LGT is a python package that suggests candidate accession numbers for a given orthogroup and a user-defined list of species. LGT uses pickled data frames created by the user from blast results. These data frames contain three columns of 'qseqid', 'sseqid', and 'evalue'. For each query sequence id found in the orthogroup file provided by the user, the pickled data frames are searched to retreive the subject sequences hit by the query sequence together with their e-values. Next, the proportion of hits among all query sequence ids and the average e-values are calculated for each subject sequence id. For each subject sequence id, the taxonomics ranks are obtained and searched for the user-defined list of species.
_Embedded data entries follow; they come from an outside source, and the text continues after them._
ordered LaPdSi₀.₅Ge₁.₅ (No. 38) was studied in r2SCAN, where its mean Si–neighbor distance (3 nearest neighbors) equals 2.463 Å.
Within r2SCAN, ordered LaFeSi₀.₇₅Ge₁.₂₅ (No. 8) is found to have a mean Si–neighbor distance (3 nearest neighbors) of 2.396 Å and a mean Ge–neighbor distance (3 nearest neighbors) of 2.493 Å.
Within r2SCAN, ordered Hf₂CoNiSi₀.₅Ge₃.₅ (No. 8) is found to have a mean Si–neighbor distance (3 nearest neighbors) of 2.349 Å and a mean Ge–neighbor distance (3 nearest neighbors) of 2.422 Å.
[RPBE] Si dangling bond bonded to two Si atoms and one O atom near the SiO2/strained Si0.75Ge0.25(001) interface, Si0.75Ge0.25 at the in-plane lattice constant of Si, 0.7 Å into the Si0.75Ge0.25 from interface 2, total charge 0, reaction: Si-H → bare Si + H on a nearby anion (remark: one path at one site in one model; the same calculation in HSE06 missed its lab check): forward activation energy = 2.98 eV, reverse reaction barrier = 0.59 eV, energy of reaction (final minus initial state) = 2.39 eV
[RPBE] near-interface Si dangling-bond defect (two Ge neighbors, one O neighbor) in HfO2/SiO2/strained Si0.75Ge0.25(001) (lattice-matched in plane to Si), 0.4 Å into the Si0.75Ge0.25 from interface 4, the lower (001) face of Si0.75Ge0.25 against SiO2, total charge 0, reaction: among the atoms of Si• + H2S, a step that breaks Hf-S and forms Si-S and Hf-H (remark: one path at one site in one model; a more direct path may be much lower; not checked against measurements): forward activation energy = 0.48 eV, reverse reaction barrier = 0.15 eV
[HSE06] regular Si-O bond near the interface of SiO2 on the polar faces of GaN, 1.3 Å into the amorphous SiO2 from interface 1, the Ga face, (0001), of GaN against SiO2, total charge 0, reaction: Si-O + HF → Si-F + H-O (remark: one path at one site in one model; not checked against measurements): forward activation energy = 1.93 eV, reverse reaction barrier = 2.22 eV, energy of reaction (final minus initial state) = -0.29 eV
[HISS] an N dangling bond (backed by two Si) near the interface of nitrided SiO2 on Si(110), 0.3 Å into the amorphous SiO2 from interface 2, total charge 0, reaction: N-H → bare N + H in a nearby bond (remark: one path at one site in one model; not checked against measurements): forward activation energy = 3.42 eV, reverse reaction barrier = 1.19 eV, energy of reaction (final minus initial state) = 2.23 eV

Computed values

At the HSE level, cubic AlCs2F6Na [#225] (+2% biaxial strain in (001), no Poisson relaxation) shows a calculated band gap of 8.72 eV. According to r²SCAN, NPTi2 [#160] (lattice parameters set to Ti2NAs values) has a resistivity times mean free path, ρλ (along c) of 60.05 10⁻¹⁶ Ω m². According to MACE-MPA-0 (machine-learned potential), NiTeZn [#216] has a volume of 18.2 Å³/atom. At the GGA-PBEsol level, Mo2NbSb [P42/mmc] shows an energy of formation of -0.10 eV/atom. At the r²SCAN level, zincblende manganese mononitride (remark: without LO-TO splitting) shows a top optical phonon of 529 cm-1. At the MACE-MPA-0 (machine-learned potential) level, Al2Ca6O [#12] shows a shear modulus (Hill average) of 10.33 GPa, a Young's modulus (Hill average) of 28.03 GPa, a Poisson's ratio (Hill average) of 0.357, a longitudinal speed of sound in a polycrystal of 4.689 km/s, a transverse speed of sound in a polycrystal of 2.209 km/s and an elastic Debye temperature of 246.5 K. According to optB86b-vdW, Al4CuPdY2 [#38] has a density of states within about 0.2 eV of the Fermi level of 0.305 states/eV per atom. According to rVV10, I2IrO [#71] has a volume of 25.3 Å³/atom.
Calculated properties

Within DFT (r2SCAN), Hf₂ON₂ (space group I4/mmm) is found to have a calculated least direct gap with spin-orbit coupling of 2.60 eV.
A H interstitial defect in bismuthinite (Bi₂S₃) (space group Pnma) was studied in r²SCAN+rVV10 with HSE06 band edges, where its transition level above valence band (+1/-1) equals 1.71 eV and its transition level below conduction band (+1/-1) equals 0.28 eV.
Computed values

Fe1 In1 Pd6 in P4/mmm, No. 123, Cd-on-In substitution, 1 of 4 replaced | r²SCAN | density of states within about 0.4 eV of the Fermi level: 0.672 states/eV per atom | spin polarisation near the Fermi level: -17.73 % | net spin moment of the cell: 18.36 μB | largest spin moment on one atom: 3.588 μB
Mg2Fe3P in R-3m, Zn substituting for Fe, 1 in 12 | PBEsol (remark: not the ground state) | density of states within about 0.4 eV of the Fermi level: 0.727 states/eV per atom | spin polarisation near the Fermi level: -32.77 % | net spin moment of the cell: 16.65 μB | largest spin moment on one atom: 1.737 μB
Al3 Cu1 Ga4 La2 in C222, No. 21, Sn-on-Ga substitution (site 2 of 3), 1 of 12 replaced | r²SCAN | density of states within about 0.4 eV of the Fermi level: 0.301 states/eV per atom
A15 Nb3Ir, Re-on-Ir substitution, 1 of 8 replaced | r²SCAN+SOC | density of states within about 0.4 eV of the Fermi level: 0.648 states/eV per atom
DFT results

1. gaseous ZnMe2(PH3): PBE0-D3(BJ) Zn-C bond length (central atom to ligand) 1.938 Å, Zn-P bond length (central atom to ligand) 3.104 Å, intrinsic atomic orbital (IAO) charge of the central Zn atom 1.19 e, QTAIM charge on the central Zn 0.82 e
2. gaseous ZnMe(SMe): PBE0-D3(BJ) Zn-C bond length (central atom to ligand) 1.920 Å, Zn-S bond length (central atom to ligand) 2.155 Å, intrinsic atomic orbital (IAO) charge of the central Zn atom 1.17 e, QTAIM charge on the central Zn 0.83 e
3. gaseous ZnMe(dmae), name: (2-dimethylaminoethoxo)(methyl)zinc: ωB97X-D3(BJ) distance from central Zn to ligand C 1.949 Å, internuclear separation R(Zn–O) 1.844 Å, internuclear separation R(Zn–N) 2.219 Å, bond angle ∠(C–Zn–N) 116 deg, bond angle ∠(C–Zn–O) 158 deg, bond angle ∠(N–Zn–O) 86 deg
4. gaseous ZnMe2(PMe3): PBE0-D3(BJ) Zn-C bond length (central atom to ligand) 1.954 Å, Zn-P bond length (central atom to ligand) 2.676 Å, intrinsic atomic orbital (IAO) charge of the central Zn atom 1.22 e, QTAIM charge on the central Zn 0.81 e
SnGe2SiO8 (P2), neutral V_O (next to 1 Ge, 1 Si and 1 Sn), 24-atom cell by r2SCAN => theoretical widest gap near the Fermi level 2.412 eV, theoretical gap between filled and empty levels 2.412 eV
Lu2Zn17 (R-3m) by PBEsol => density of states within about 0.4 eV of the Fermi level 0.228 states/eV per atom
rhombohedral Sb (R-3m), (0001) surface, 14.7 Å film by PBE+SOC => work function 4.18 eV [measured: Sb (rhombohedral, R-3m): work function 4.55 eV]
BiTeI, Si substituting for Bi in a sheet, under +0.75% of biaxial strain in its plane, 25% Si by PBE => height between the outermost atoms 3.724 Å, mean distance from the doped site to its 6 nearest neighbours 3.036 Å, change in area per atom 0.000 %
crystal & symmetry & method & volume per atom [Å³ per atom] \\
\hline
YMnNi$_{4}$ & Cmmm & DFT (r2SCAN) & 13.9 \\
Ca$_{2}$PaScP$_{4}$ & P2/m & DFT (r2SCAN) & 22.8 \\
La$_{2}$Mg$_{4}$IrAg & Amm2 & DFT (r2SCAN) & 24.0 \\
Pb3PoO4Br2 & Amm2 & DFT (r2SCAN) & 21.1 \\
RbLuZnSe3 & Cmcm & r²SCAN+rVV10 & 27.1 \\
Ca$_{3}$AgGa$_{3}$Si$_{2}$ & P$\bar{6}$2m & DFT (r2SCAN) & 20.5 \\
Ag$_{6}$I$_{5}$Cl & P3m1 & r²SCAN+rVV10 & 30.5 \\
MgRuPtSn & Pmmm & DFT (r2SCAN) & 16.0 \\
Cs$_{3}$Pu$_{3}$SbS$_{8}$ & R$\bar{3}$m & r²SCAN+rVV10 & 31.1 \\
Ba4CrAs4 & P42/nmc & r²SCAN+rVV10 & 33.3 \\
LaIr$_{2}$Sn$_{4}$ & Pnma & DFT (r2SCAN) & 21.8 \\
V$_{4}$O$_{3}$F$_{9}$ & P1 & r²SCAN+U & 12.5 \\
LaCo$_{2}$Zn$_{5}$ & Immm & DFT (r2SCAN) & 16.6 \\
Li4Fe2Ti3V3O16 & P1 & r²SCAN+U & 10.1 \\
LaIr$_{2}$Zn$_{3}$ & P6/mmm & DFT (r2SCAN) & 17.7 \\
Li$_{4}$SmEr$_{3}$Se$_{8}$ & R$\bar{3}$m & DFT (r2SCAN) & 23.0 \\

Calculated properties

- NbPdSi2 in P21/m, at 6 GPa: DFT (PBEsol) lattice constant a 4.809 Å, lattice constant b 3.424 Å, lattice constant c 7.019 Å, density 7.350 g/cm³, mean distance to the nearest neighbour 2.395 Å
- triclinic MnTl2KF6 in #2: PBE+U lattice constant a 6.258 Å, lattice constant b 6.263 Å, lattice constant c 6.348 Å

YOI in P4/nmm; r2SCAN+D4, averaged at 300 K; average hole effective mass: 0.72 m0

DFT results

crystal, space group, experimental value, theory, remark, formation energy [eV per atom]
CsCaClBr₂, #63, -, PBEsol, -, -2.20
Ni₃Ag₂Cu₂, #12, -, r2SCAN, doubtful, 0.22
Zr₄SnC₂Se, #187, -, vdW-DF3-opt2, -, -1.10
Ni₂BiSbO₈, #44, -, LDA, doubtful: it includes the strain energy of another functional's geometry, -1.01
LaSb, F-43m, "LaSb (Fm-3m): formation enthalpy = -261.1 kJ/mol (300 K, direct-reaction isoperibol calorimetry)", RPA@r2SCAN, -, -0.74
GePb₃, #59, -, TPSS, doubtful: it includes the strain energy of another functional's geometry, 0.35
GeGa₄STe₆, #164, -, OFR2, doubtful: it includes the strain energy of another functional's geometry, -0.19
InGa₃AlSb₅, #8, -, PET-MAD-S 1.6 (machine-learned potential), -, -0.23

Finally, for each species, the three best and two random subject sequence ids are suggested to the user for the creation of phylogenetic trees.
Please contact me in case of questions, comments, bug reports, etc...
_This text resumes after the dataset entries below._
distorted cubic TaN(100) without adsorbates, surface Ta atom (bonded to 5 N, and to O of the adsorbate; 0.1 Å below the adsorbate-free surface's top heavy atom) beside reacted N2O (split into N2 (on Ta) and O (on Ta)), coverage 0.65 per nm² by RPBE ΔSCF on r²SCAN+rVV10 geometries (remark: its lab check passed, but had no case like this; the thin slab distorts; the surface is metastable, as it has a lower form; the slab is probably too thin, so it may be 0.4 eV off; its calibration, in a metal, may not carry over; other products may be lower) -> core-level Ta 4f7/2 binding energy (from the Fermi level, calibrated to one measured line) 24.42 eV
bare Ta(110) surface, surface Ta atom (bonded to 10 Ta, and to Al of the adsorbate; level with the adsorbate-free surface's top heavy atom; one of 2 alike) beside reacted AlCl3 (split into Al (on Ta) and 3 × Cl (on Ta)), coverage 0.81 per nm² by r²SCAN ΔSCF on r²SCAN+rVV10 geometries (remark: its lab check passed, but had no case like this; other products may be lower) -> core-level Ta 4f7/2 binding energy (from the Fermi level, calibrated to one measured line) 21.68 eV, core-level Ta 4f7/2 binding-energy shift (relative to the substrate's own line) 0.11 eV, initial-state part of the Ta 4f7/2 shift (relative to the substrate's own line) 0.17 eV, final-state (screening) part of the Ta 4f7/2 shift (relative to the substrate's own line) -0.06 eV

Calculated properties

Calculations on Cl at the (101̄1)[12̄10] symmetric tilt grain boundary in hcp Ru (substituted for Ru, areal solute concentration 1.52 atoms/nm²) with DFT (r2SCAN) yield a smallest distance between an chlorine atom and any ruthenium atom of 2.31 angstrom, a net atomic charge of the Cl solute from Bader analysis of -0.53 e and an additional expansion perpendicular to the boundary plane vs. the clean boundary of 0.01 angstrom.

Compound & Symmetry & Case & Method & N(E) within ~0.4 eV of E$_F$ [states/eV per atom] \\
\hline
ScTa$_{11}$Nb$_{20}$C$_{16}$ & P3m1 & - & r2SCAN & 0.381 \\
AgCu$_4$Bi & F$\bar{4}$3m & Ni-on-Cu substitution ($\mathrm{Ni_{Cu}}$), 1 in 16 & r2SCAN & 0.324 \\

Author: Fardokhtsadat Mohammadi
E-Mail: [email protected]
LGT makes use of several python packages. Here we provide a list of used python packages:
- pandas
- numpy
- math
- glob
- mysql.connector
- os
Beside the aforementioned python packages, ypou will need a database to be able to retreive the taxomomic rank for the subject sequence ids. You can find the scripts to create this database for you accession numbers in this github repository.
The ZIP-File of the package can be downloaded via "Clone or download" as well as the command line:
git clone https://github.com/fardokhtsadat/LGT.git
First specify all the parameters in a config file. You can find an example config file in you LGT repository. Next call the config_reader.py:
python3 config_reader.py <name_of_the_config_file>